Windjammer Logo B&W As many of you know, I have a site devoted to my carving, Windjammer Pipes. I have decided that site should remain a showcase for my carving and any discussion of my processes or experiences in carving will remain here on my blog, which would seem logical. Any carver, whether the professional or hobbyist, knows that Briar can be unpredictable. It is a gorgeous wood, but unknown headaches can lie buried beneath. I have heard of carvers going through 3 or more pieces of wood just to complete a pipe because it was riddled with flaws or one particularly large monster was hiding just below the surface. Many will not do custom orders for this very reason. I have recently experienced this headache, but with a pleasant outcome.

This piece was started as a variation of a Dublin that I had seen here. Although I do not like to “copy” a pipe, this shape just really jumped at me with its clean crisp form. I happened to have a piece of wood that fit it perfectly and I jumped on it. After getting into the wood a bit, to the point where I wanted to be, or at least close, it showed several surface flaws. I was at a crossroads, I was not going to abandon the piece, the flaws were minor in my mind, but I knew, it was detour time. I had a few options available in order to work around these flaws. Rustication was on the top of the list, but after really looking at this piece I decided it had some very nice grain that I didn’t want to cover up. Partial rustication could work, but I am on the fence about partials. If done right they can be gorgeous, but I just didn’t want to go that route. So, I took a little inspiration from Design Berlin pipes, and they do a really neat looking fluted bowl. So, off I went, back to sanding, and came out with this. The fluting is a variation of Design Berlin, but still unique in that it shows off more pronounced panels that display the grain.

Pipes 019

Pipes 024

As far as the remainder of this piece, I think I am going to keep it simple. No fancy shank extensions, and a basic vulcanite bit. The thought of a silver band has crossed my mind, but I really want to see how the staining comes out first. I have a feeling this one should be a beauty when done. I have a couple others in the works, a Belge and a basic billiard as well as another request for a custom piece, so there should be a bit of progress on those in the near future. My last custom pipe is finished, and I have just been too busy to take some pictures and get it posted, but fear not, soon.



One thought on “Detours…

  1. Nice work, Justin. It looks like your pipe-making skills are steadily increasing. I like reading about what you’re doing here.

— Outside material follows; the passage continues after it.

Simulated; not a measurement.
{"formula": "BaSr3N2H2", "space_group": "Cm", "property": "effective masses", "method": {"name": "r²SCAN without spin–orbit coupling or phonons, as the bare bands' conductivity masses, averaged over each edge's carriers at 300 K", "program": "The DFT code and BoltzTraP2 26.3.1", "known_error": "We have no test on bands as narrow as its holes', whose masses depend strongly on the functional, and whose real carriers often hop as small polarons, while in our tests the electrons' masses of 12 semiconductors were 8% off HSE06's."}, "notes": ["A carrier's mass is the harmonic mean over directions.", "The distance to the next band is the least at one k-point, among the states within 0.1 eV of the edge.", "Coordinates of k are in the reciprocal axes of the conventional cell.", "The remaining notes are on the crystal's structure and ground state.", "The gap in r²SCAN is typically 20 to 30% too narrow, by our tests."], "structure": {"cell": {"a": 13.107, "b": 3.845, "c": 6.686, "beta": 100}, "sites": [["Ba", "2a", 0, 0, 0], ["Sr", "2a", 0.2195, 0, 0.7386], ["Sr", "2a", 0.507, 0, 0.5016], ["Sr", "2a", 0.7205, 0, 0.2436], ["N", "2a", 0.1113, 0, 0.3752], ["N", "2a", 0.6162, 0, 0.869], ["H", "2a", 0.3501, 0, 0.1414], ["H", "2a", 0.8573, 0, 0.6011]], "relaxed_in": "r²SCAN", "starting_structure": "a calculated one, made by putting other elements into a structure from the Materials Project or the Crystallography Open Database and relaxing it with the learned potential PET-OMat"}, "values": {"electron_mass_mₑ": 1.3, "electron_masses_by_direction_mₑ": {"along b": 0.85, "at 4° from c": 1.3, "at 4° from the normal to the bc plane": 3.5}, "electron_density_of_states_mass_mₑ": 2.4, "effective_density_of_conduction_states_at_300_K_per_cm3": 9.1e+19, "conduction_bottom_at": "zone-boundary point k = (0.5, 0.5, −0.5)", "distance_to_the_next_conduction_band_eV": 0.36, "hole_mass_mₑ": 8.2, "hole_masses_by_direction_mₑ": {"at 10° from c": 7.2, "along b": 7.4, "at 10° from the normal to the bc plane": 11}, "hole_density_of_states_mass_mₑ": 11, "effective_density_of_valence_states_at_300_K_per_cm3": 8.8e+20, "valence_top_at": "near k = (0, 0.52, 0)", "distance_to_the_next_valence_band_eV": 0.01}, "ground_state": {"method": "r²SCAN", "program": "dft", "energy_above_hull_meV_per_atom": 11, "magnetic_order": "none"}, "run_times": {"this_property": ["r²SCAN single point with band energies (8 atoms, 72 k-points, bands at 91 k-points): 17 s on 4 vCPUs (Intel Xeon).", "r²SCAN single point with band energies, 4 runs (8 atoms, 72 k-points): from 12 s (bands at 259 k-points) to 19 s (bands at 320 k-points) on 16 vCPUs (Intel Xeon), summing to 57 s.", "BoltzTraP2, band interpolation and Boltzmann transport (8 atoms, 6 bands, 605 irreducible k-points): 10 s on 4 vCPUs (AMD EPYC).", "Together these used 17 vCPU-minutes."]}}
22.43], [4.91, 9.32, 23.0], [9.27, 0.49, 23.05], [4.98, 4.49, 22.97], [9.1, 5.19, 23.36], [3.32, 0.69, 23.3], [1.13, 9.21, 23.89], [5.8, 5.67, 24.27], [8.02, 4.09, 24.52], [4.82, 8.19, 24.58], [5.2, 3.22, 24.39], [8.76, 6.61, 24.65], [0.11, 2.09, 23.97], [5.82, 0.83, 24.28], [0.99, 4.61, 24.38], [8.26, 0.02, 24.63], [3.34, 5.16, 23.6], [2.43, 2.54, 24.3], [2.17, 7.19, 24.19], [8.01, 0.36, 46.83], [5.1, 8.35, 46.18], [0.55, 0.36, 46.07], [3.95, 0.36, 45.8], [7.21, 8.35, 45.93], [2.34, 8.35, 45.73], [9.14, 8.35, 44.77], [6.73, 0.36, 44.3], [3.78, 0.36, 43.82], [8.57, 0.36, 43.41], [2.36, 8.35, 43.42], [5.54, 8.35, 43.06], [1.11, 0.36, 42.78], [8.11, 8.35, 42.21], [3.25, 8.35, 41.55], [5.83, 0.37, 41.05], [0.67, 8.35, 40.84], [7.15, 8.37, 40.41], [3.78, 0.36, 40.35], [8.57, 0.36, 40.01], [1.85, 0.38, 39.45], [4.19, 8.35, 38.89], [7.06, 8.36, 38.33], [2.26, 8.36, 37.99], [8.48, 0.36, 37.93], [5.37, 0.38, 37.5], [0.21, 8.35, 37.29], [2.79, 0.37, 36.79], [7.59, 0.37, 36.05], [5.01, 8.35, 35.56], [0.58, 0.38, 35.34], [3.69, 0.36, 34.91], [7.05, 8.36, 34.86], [2.26, 8.37, 34.51], [8.98, 8.35, 33.95], [6.64, 0.37, 33.4], [3.78, 0.36, 32.84], [8.58, 0.36, 32.49], [2.35, 8.36, 32.43], [5.46, 8.35, 32.0], [1.03, 0.37, 31.79], [8.04, 8.35, 31.3], [3.36, 8.35, 30.67], [5.88, 0.36, 30.12], [0.63, 8.35, 29.78], [7.1, 8.35, 29.37], [3.82, 0.36, 29.48], [8.49, 0.36, 28.99], [1.92, 0.37, 28.66], [4.3, 8.35, 28.05], [7.05, 8.33, 27.16], [2.33, 8.4, 27.09], [8.62, 0.35, 26.96], [5.25, 0.36, 26.6], [0.26, 8.35, 26.87], [3.03, 0.4, 26.1], [8.01, 3.56, 46.83], [5.1, 1.96, 46.18], [0.55, 3.56, 46.07], [3.95, 3.56, 45.8], [7.21, 1.96, 45.93], [2.34, 1.96, 45.73], [9.14, 1.96, 44.77], [6.73, 3.56, 44.3], [3.78, 3.56, 43.82], [8.57, 3.56, 43.41], [2.36, 1.96, 43.42], [5.54, 1.96, 43.06], [1.11, 3.56, 42.78], [8.11, 1.96, 42.21], [3.25, 1.96, 41.55], [5.83, 3.57, 41.05], [0.67, 1.96, 40.84], [7.15, 1.98, 40.41], [3.78, 3.56, 40.35], [8.57, 3.56, 40.01], [1.85, 3.57, 39.45], [4.19, 1.96, 38.89], [7.06, 1.97, 38.33], [2.26, 1.97, 37.99], [8.48, 3.56, 37.93], [5.37, 3.57, 37.5], [0.21, 1.96, 37.29], [2.79, 3.57, 36.79], [7.59, 3.57, 36.05], [5.01, 1.96, 35.56], [0.58, 3.57, 35.34], [3.69, 3.56, 34.91], [7.05, 1.97, 34.86], [2.26, 1.97, 34.51], [8.98, 1.96, 33.95], [6.64, 3.57, 33.4], [3.78, 3.56, 32.84], [8.58, 3.56, 32.49], [2.35, 1.97, 32.43], [5.46, 1.96, 32.0], [1.03, 3.57, 31.79], [8.04, 1.96, 31.3], [3.36, 1.96, 30.68], [5.87, 3.56, 30.11], [0.61, 1.96, 29.8], [7.09, 1.96, 29.37], [3.8, 3.56, 29.48], [8.49, 3.54, 29.01], [1.92, 3.55, 28.67], [4.32, 1.96, 28.09], [7.05, 1.97, 27.16], [2.32, 1.94, 27.15], [8.6, 3.56, 27.0], [5.28, 3.56, 26.7], [0.24, 1.96, 26.83], [3.04, 3.55, 26.13], [8.01, 6.75, 46.83], [5.1, 5.16, 46.18], [0.55, 6.75, 46.07], [3.95, 6.75, 45.8], [7.21, 5.16, 45.93], [2.34, 5.16, 45.73], [9.14, 5.16, 44.77], [6.73, 6.76, 44.3], [3.78, 6.75, 43.82], [8.57, 6.76, 43.41], [2.36, 5.16, 43.42], [5.54, 5.16, 43.06], [1.11, 6.76, 42.78], [8.11, 5.16, 42.21], [3.25, 5.16, 41.55], [5.83, 6.77, 41.05], [0.67, 5.15, 40.84], [7.15, 5.17, 40.41], [3.78, 6.75, 40.35], [8.57, 6.75, 40.01], [1.85, 6.77, 39.45], [4.19, 5.16, 38.89], [7.06, 5.17, 38.33], [2.26, 5.17, 37.99], [8.48, 6.75, 37.93], [5.37, 6.77, 37.5], [0.21, 5.16, 37.29], [2.79, 6.76, 36.79], [7.59, 6.76, 36.05], [5.01, 5.16, 35.56], [0.58, 6.77, 35.34], [3.69, 6.75, 34.91], [7.05, 5.17, 34.86], [2.26, 5.17, 34.51], [8.98, 5.16, 33.95], [6.64, 6.77, 33.4], [3.78, 6.75, 32.84], [8.58, 6.75, 32.49], [2.35, 5.17, 32.43], [5.46, 5.15, 32.0], [1.03, 6.77, 31.79], [8.04, 5.16, 31.3], [3.36, 5.16, 30.67], [5.87, 6.76, 30.11], [0.63, 5.16, 29.77], [7.1, 5.17, 29.38], [3.8, 6.76, 29.45], [8.5, 6.77, 29.02], [1.93, 6.76, 28.65], [4.28, 5.17, 28.05], [7.04, 5.17, 27.21], [2.3, 5.15, 27.09], [8.62, 6.76, 27.0], [5.26, 6.75, 26.56], [0.24, 5.15, 26.96], [3.01, 6.75, 26.1]], "relaxed_positions_A": [[7.29, 6.81, 7.01], [7.08, 2.76, 6.98], [8.57, 4.52, 6.95], [3.6, 0.52, 7.02], [5.8, 5.05, 6.93], [1.2, 9.05, 7.03], [0.63, 6.43, 7.43], [9.16, 1.59, 7.25], [5.22, 7.99, 7.23], [4.16, 3.14, 7.43], [1.48, 3.79, 7.76], [3.31, 5.79, 7.76], [8.22, 8.74, 7.66], [6.16, 0.84, 7.65], [0.16, 4.93, 8.44], [4.63, 4.65, 8.44], [0.11, 0.15, 8.37], [4.69, 9.43, 8.37], [8.26, 5.94, 9.14], [6.13, 3.64, 9.12], [1.5, 1.18, 9.14], [3.3, 8.4, 9.14], [9.0, 3.46, 9.41], [0.47, 8.28, 9.55], [4.33, 1.3, 9.55], [5.38, 6.12, 9.4], [1.2, 5.43, 9.95], [5.91, 8.8, 9.71], [3.61, 4.16, 9.96], [8.48, 0.79, 9.71], [2.61, 2.21, 11.0], [2.18, 7.37, 11.0], [7.02, 7.06, 10.95], [7.35, 2.51, 10.95], [3.7, 9.0, 11.85], [8.49, 5.38, 11.85], [1.09, 0.59, 11.85], [5.89, 4.21, 11.85], [5.38, 1.44, 12.2], [4.21, 6.24, 12.2], [0.59, 3.35, 12.2], [9.0, 8.15, 12.2], [6.24, 8.49, 12.71], [8.15, 1.09, 12.71], [3.35, 3.7, 12.71], [1.44, 5.89, 12.71], [4.79, 0.0, 13.3], [0.0, 0.0, 13.3], [4.79, 4.79, 13.3], [0.0, 4.79, 13.3], [3.35, 1.09, 13.88], [1.44, 8.49, 13.88], [6.24, 5.89, 13.88], [8.15, 3.7, 13.88], [4.21, 8.15, 14.39], [5.38, 3.35, 14.39], [9.0, 6.24, 14.39], [0.59, 1.44, 14.39], [5.89, 0.59, 14.74], [1.09, 4.21, 14.74], [8.49, 9.0, 14.74], [3.7, 5.38, 14.74], [7.19, 7.19, 15.69], [7.19, 2.4, 15.69], [2.4, 2.4, 15.69], [2.4, 7.19, 15.69], [8.49, 4.21, 16.65], [3.7, 0.59, 16.65], [5.89, 5.38, 16.65], [1.09, 9.0, 16.65], [0.59, 6.24, 17.0], [9.0, 1.44, 17.0], [5.38, 8.15, 17.0], [4.21, 3.35, 17.0], [1.44, 3.7, 17.5], [3.35, 5.89, 17.5], [8.15, 8.49, 17.5], [6.24, 1.09, 17.5], [0.0, 4.79, 18.09], [4.79, 4.79, 18.09], [0.0, 0.0, 18.09], [4.79, 0.0, 18.09], [8.15, 5.89, 18.68], [6.24, 3.7, 18.68], [1.44, 1.09, 18.68], [3.35, 8.49, 18.68], [9.0, 3.35, 19.18], [0.59, 8.15, 19.18], [4.21, 1.44, 19.18], [5.38, 6.24, 19.18], [1.09, 5.38, 19.53], [5.89, 9.0, 19.53], [3.7, 4.21, 19.53], [8.49, 0.59, 19.53], [2.02, 2.74, 20.53], [2.74, 6.79, 20.44], [7.42, 7.42, 20.41], [6.85, 2.15, 20.28], [3.84, 8.11, 22.01], [7.84, 5.88, 22.17], [0.79, 1.04, 21.57], [6.48, 3.71, 22.13], [5.28, 0.88, 21.61], [4.98, 5.78, 21.56], [9.52, 3.86, 21.93], [8.91, 8.5, 22.01], [6.43, 8.32, 22.57], [7.76, 1.32, 22.3], [3.9, 3.27, 22.07], [0.88, 6.3, 22.33], [4.9, 9.31, 23.05], [9.27, 0.47, 23.03], [5.02, 4.54, 22.98], [9.21, 5.17, 23.27], [3.29, 0.69, 23.15], [1.15, 9.14, 23.76], [5.9, 5.76, 24.15], [8.07, 4.09, 24.33], [4.74, 8.18, 24.58], [5.25, 3.32, 24.43], [8.87, 6.6, 24.5], [0.19, 2.05, 23.92], [5.75, 0.86, 24.31], [1.08, 4.54, 24.26], [8.27, -0.02, 24.58], [3.4, 5.27, 23.57], [2.55, 2.41, 24.42], [2.08, 7.18, 24.35], [8.01, 0.36, 46.9], [5.1, 8.35,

    FWIW, I think it’s a good idea for you to continue to work with classic shapes for awhile, focusing on proportions, precision, and finish until you think that the discipline of working within strict shape perameters has helped you as much as it can.

    Then, I’d start making departures. I see a lot of budding pipe makers who don’t understand that it is the infinitesimal details of fit and finish that drive success far more than interesting shapes.